There's no great mystery about agenda-setting. And, insofar as power controls the media, the media are servile and mechanical.
In their conclusion, the authors suggest some questions for future research, such as: "What keeps an issue on the national agenda over a lengthy period of time?"; "Is the media agenda-setting process limited to news issues?", and "How does one issue compete for salience with another issue?" I would suggest some additional topics. What is the role of advertisers in silencing the agenda of the poor, the old and the marginalised? What part is played in agenda-setting by new technology; by the high salaries of certain media stars; by television rules under which an in-depth interview lasts around 180 seconds; by internalised ideology, by indifference (which is the violence of the comfortable and complacent), by racism?
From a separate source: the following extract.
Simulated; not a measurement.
{"formula": "Tl2HgPuCl6", "space_group": "R3", "property": "electric field gradients and quadrupole couplings", "method": {"name": "r²SCAN+U (U = 1 eV on Pu)", "program": "dft", "known_error": "In our tests on 74 crystals, none a known magnet or with a U, 83 quadrupole couplings lay typically 10% from the measured ones, but small ones can be far off, and in four salts with nearly degenerate d orbitals Fe's Mössbauer splittings were mostly 1.6 to 3 times too large."}, "notes": ["The gradients are for atoms at rest. Vzz is the tensor's principal value of largest size. A coupling is the size of eQVzz/h, for the isotope's tabulated quadrupole moment Q (Stone, IAEA, INDC(NDS)-0833, 2021). A site's number counts its element's sites in the structure's order. The gradients are calculated with harder PAW data than usual, which can change the gradients at elements other than Hg by about a tenth.", "Spin–orbit coupling is left out, which can move the gradients at and beside Tl, Hg and Pu. In our tests it moved some heavy elements' by next to nothing, and Bi's in Bi₂Se₃ by over half.", "The gradients are those of the magnetic state, whose order, uneven filling of the orbitals or slight distortion can give a site a gradient or an asymmetry that the structure's symmetry forbids. Where it makes a site's atoms differ, the largest is given. An NQR line leaves out the hyperfine field of that order, which would split it.", "The remaining notes are on the crystal's structure and ground state.", "r²SCAN+U can choose the wrong magnetic order, or give one to a crystal that really has none."], "caution": "The crystal's structure or ground state is in some doubt; see the notes after the results.", "values": {"sites": {"Tl1": {"Vzz_1e21_V_per_m2": -2.65, "asymmetry": 0.0}, "Tl2": {"Vzz_1e21_V_per_m2": -6.42, "asymmetry": 0.0}, "Pu": {"Vzz_1e21_V_per_m2": null}, "Cl1": {"Vzz_1e21_V_per_m2": -5.24, "asymmetry": 0.74, "isotope": "35Cl", "quadrupole_coupling_size_MHz": 10.3, "highest_NQR_line_MHz": 5.62}, "Cl2": {"Vzz_1e21_V_per_m2": 5.71, "asymmetry": 0.64, "isotope": "35Cl", "quadrupole_coupling_size_MHz": 11.3, "highest_NQR_line_MHz": 6.02}}}, "structure": {"cell": {"a": 7.553, "c": 22.932}, "sites": [["Tl", "3a", 0, 0, 0], ["Tl", "3a", 0, 0, 0.4673], ["Hg", "3a", 0, 0, 0.1533], ["Pu", "3a", 0, 0, 0.6462], ["Cl", "9b", 0.0708, 0.7679, 0.5769], ["Cl", "9b", 0.0875, 0.3625, 0.3797]], "relaxed_in": "r²SCAN+U (U = 1 eV on Pu)", "starting_structure": "a calculated one from the Alexandria database"}, "ground_state": {"method": "r²SCAN+U", "program": "dft", "energy_above_hull_meV_per_atom": 153, "magnetic_order": "ferromagnetic", "kind_of_order_is_decided_in_this_method": false}, "notes_on_the_results": {"notes": ["In 10²¹ V/m², Vzz comes out as −22.3 (asymmetry 0.00) at Pu. That isn't given as a value, since the f shell may be partly filled, and this calculation can't be relied on for which of its orbitals are filled.", "The remaining notes are on the crystal's structure and ground state.", "The crystal's relaxation moved far from the starting structure.", "The ground state's moments on plutonium are the spins alone, without the orbital moments that spin–orbit coupling brings. The real moments on plutonium, and their order, may be quite different, or they may vanish.", "The magnetic order is undecided, since the lowest states are too close to rank with confidence. The spins lie 7.6 Å or more apart and hardly couple, so they would be paramagnetic at all but the lowest temperatures.", "The electrons with a U may settle in several states, and this is the lowest that a search found in this cell."]}, "run_times": {"this_property": ["r²SCAN+U single point with electric field gradients (10 atoms, 100 k-points, spin-polarised, 800 eV cutoff): 89 s on 16 vCPUs (Intel Xeon)."]}}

In the authors' critique of agenda-setting they examine research methods, but they do not 'critique' agenda-setting research itself. An attempt to reproduce the rigour and precision of science in an area of human nuance and complexity has its limits.
Imagine a substantial, multi-method study of agenda-setting during the Gulf War. It might not reveal anything we do not already suspect, although it would provide solid evidence to back up observation, intuition or common sense. But now imagine a book about the same topic written by a first-class journalist, historian, political scientist or communications expert, giving a rich, multi-dimensional account of the many factors involved in agenda-setting during the war: manipulation of news, censorship (by Iraq, of course - the West provided "reporting guidelines"), self-censorship, careerism, personality, broadcasting technology, Pentagon jargon, the portrayal of war as Nintendo game, the focus on dead cormorants instead of dead civilians, the role of a servile media and of spurious notions of journalistic objectivity leading to a TV commentary parade of so-called experts (retired colonels, a former CIA director, conservative thinktankers); the trivialisation and silencing of dissenting voices; the part played by an all-American NBC loyalist in preventing pool-passless Robert Fisk from playing his part in agenda-setting. Smart bombs and stupid journalists. Et cetera.
We do not need scientific methodologies to spotlight what was revealed by one journalist who, referring to Saddam Hussein, asked a US general: "How long is it going to take us to lick this guy?"
Another issue, therefore, for agenda-setting researchers to ask themselves is: what are the limitations of agenda-setting research? It introduces scientific criteria to a field where unfounded opinion and prejudice can run riot, and it has come up with useful and occasionally fascinating evidence. But researchers should occasionally remind themselves of its limitations, particularly those of quantitative methods where these are inadequate. And some should also, from the point of view of the powerless, take a close look at the agenda of the powerful. Researchers who, like Dearing and Rogers, blind themselves to the pervasive, insidious workings of what Edmund Said has called "coercive orthodoxy" may illuminate certain issues in their detail, but their treatment of agenda-setting at the macro level will be skewed and superficial.
A final question. Why do the authors fail to mention one prominent researcher into the manufacturing of consent? Why is Chomsky not on their agenda?